Establishing permanent peace with AKP government not easy work, HDP co-head says
ISTANBUL
AA Photo
Establishing permanent peace and ensuring democracy by working with today’s government is not easy work, Peoples’ Democratic Party (HDP) co-head Selahattin Demirtaş has said.Even if negotiations in the peace process would continue for 50 years, it is hard to establish a permanent peace with the ruling Justice and Development Party (AKP) government, which has a shrinking and regressive understanding of democracy, Demirtaş said during a live television program on private broadcaster CNNTürk on Jan. 18.
“Expecting a solution to the Kurdish bid and the democracy problem ongoing for 100 years in three or four months [until the upcoming elections] would be a fantasy,” he added.
Demirtaş also touched on unrest in the southeastern district of Cizre, which has risen sharply with the recent killings of youths, accusing the government of implementing a policy of tension in the region.
“There are powers embedded in the government which have been trying to begin a conflict that can break the peace process for a long time. But these are not powers unknown by the AKP or formed despite the government,” he said. “The government is using this as a policy of controlled tension. I don’t see what happened in Cizre as a move against the AKP.”

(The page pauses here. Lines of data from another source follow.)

Simulation summary

r2SCAN+rVV10 gives monoclinic P<sub>4</sub>O<sub>6</sub> in P2<sub>1</sub>/m a total magnetic moment per atom of 0.0 μ_B/atom.

r2SCAN gives Ca3SnF2 in Pnma a total magnetic moment per atom of 0.0 μ_B/atom.

r2SCAN+rVV10 gives Cs3AlO3 in P21/c a total magnetic moment per atom of 0.0 μ_B/atom.

r2SCAN predicts that tetragonal RuTaO<sub>4</sub> in I4<sub>1</sub>md (remark: the magnetic order is undecided) has a total magnetic moment per atom of 0.2 μ_B/atom.

r2SCAN+rVV10 gives orthorhombic YAsS in Pnma a total magnetic moment per atom of 0.0 μ_B/atom.

r2SCAN predicts that FeNiPt2 in P4/mmm has a total magnetic moment per atom of 1.3 μ_B/atom.

r2SCAN+rVV10 gives monoclinic CsSbSe<sub>2</sub> in P2<sub>1</sub>/c a total magnetic moment per atom of 0.0 μ_B/atom.

r2SCAN+D4 predicts that tetragonal CuAlGeS<sub>4</sub> in I-4 has a total magnetic moment per atom of 0.0 μ_B/atom.

HSE06 gives orthorhombic PbHg<sub>2</sub>O<sub>4</sub> in Pbam a total magnetic moment per atom of 0.0 μ_B/atom.

r2SCAN+rVV10 predicts that tetragonal ordered CdTe<sub>0.5</sub>Se<sub>0.5</sub> in P-4m2 has a total magnetic moment per atom of 0.0 μ_B/atom.

r2SCAN predicts that triclinic Pd<sub>7</sub>Au<sub>4</sub>Cd in P-1 has a total magnetic moment per atom of 0.0 μ_B/atom.

r2SCAN+D4 gives monoclinic NdMoBO<sub>6</sub> in P2<sub>1</sub>/c (remark: 4f moments left out) a total magnetic moment per atom of 0.0 μ_B/atom.

r2SCAN predicts that cubic AlGe in F-43m has a total magnetic moment per atom of 0.0 μ_B/atom.

r2SCAN gives cubic Hf<sub>4</sub>NiIr in F-43m a total magnetic moment per atom of 0.0 μ_B/atom.

r2SCAN predicts that orthorhombic TaNiB<sub>2</sub> in Pnma has a total magnetic moment per atom of 0.0 μ_B/atom.

r2SCAN+U predicts that triclinic Al<sub>9</sub>CrO<sub>12</sub>(BO<sub>3</sub>)<sub>2</sub> in P1 (remark: the magnetic order is undecided) has a total magnetic moment per atom of 0.1 μ_B/atom.

r2SCAN gives cubic YCu<sub>6</sub>O<sub>8</sub>I in Fm-3m (remark: the magnetic order is undecided) a total magnetic moment per atom of 0.2 μ_B/atom.

r2SCAN predicts that orthorhombic Ba<sub>4</sub>Ti<sub>3</sub>O<sub>10</sub> in Fmm2 has a total magnetic moment per atom of 0.0 μ_B/atom.

r2SCAN gives orthorhombic TaNb<sub>2</sub>Ga in Cmmm a total magnetic moment per atom of 0.0 μ_B/atom.

r2SCAN gives tetragonal NaAg<sub>4</sub>Ga<sub>2</sub> in P4<sub>2</sub>/mnm a total magnetic moment per atom of 0.0 μ_B/atom.

r2SCAN predicts that rhombohedral Ag<sub>3</sub>Zn<sub>2</sub>SbO<sub>6</sub> in R-3c has a total magnetic moment per atom of 0.0 μ_B/atom.

r2SCAN+rVV10 predicts that orthorhombic Ho<sub>2</sub>Ir<sub>5</sub>B<sub>4</sub> in Fmmm (remark: 4f moments left out) has a total magnetic moment per atom of 0.0 μ_B/atom.

r2SCAN+rVV10 gives monoclinic MgGa<sub>2</sub>H<sub>2</sub>F<sub>6</sub> in C2/m a total magnetic moment per atom of 0.0 μ_B/atom.

r2SCAN+rVV10 predicts that Sc3As2S in C2/m has a total magnetic moment per atom of 0.0 μ_B/atom.

r2SCAN+rVV10 gives monoclinic Al<sub>4</sub>(P<sub>2</sub>S<sub>6</sub>)<sub>3</sub> in C2 a total magnetic moment per atom of 0.0 μ_B/atom.

r2SCAN gives tetragonal TiCd in P4/nmm a total magnetic moment per atom of 0.0 μ_B/atom.

HSE06 gives Cd2TiO4 in P4322 a total magnetic moment per atom of 0.0 μ_B/atom.

r2SCAN+U gives Cu6TiO8 in I422 a total magnetic moment per atom of 0.0 μ_B/atom.

HSE06 gives monoclinic RbLaW<sub>2</sub>O<sub>8</sub> in C2/m a total magnetic moment per atom of 0.0 μ_B/atom.

r2SCAN gives ilmenite-type ZnGeO<sub>3</sub> a total magnetic moment per atom of 0.0 μ_B/atom.

HSE06 predicts that trigonal Nd<sub>2</sub>O<sub>3</sub> in P-3m1 (remark: 4f moments left out) has a total magnetic moment per atom of 0.0 μ_B/atom.

r2SCAN+rVV10 gives triclinic CsHg<sub>2</sub>Br<sub>4</sub> in P-1 a total magnetic moment per atom of 0.0 μ_B/atom.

“The government wants to send a message. It probably says ‘I can hold these powers of democracy as a sword above the public if I wish. Don’t trust yourself that much. I can mobilize such powers whenever I want. You cannot do anything,’” he said.
Demirtaş also said that the relationship between the government and the Islamic State of Iraq and the Levant (ISIL) was only the distance between phone calls, referring to the recovering of a captured non-commissioned officer, as well as 49 people taken hostage in Mosul, from the jihadists.
He accused the government of tolerating those who were determined to be jihadists by allowing them to cross into Syria with touristic visas, saying that almost all of the militants of al-Nusra and ISIL arrived in Syria via Turkey.
The suicide bomber who hit Istanbul’s touristic site of Sultanahmet was covered-up by government officials because she was a Salafi, Demirtaş said, adding that the reaction would be louder if the assailant had been a member of the outlawed Revolutionary People’s Liberation Party/Front (DHKP/C).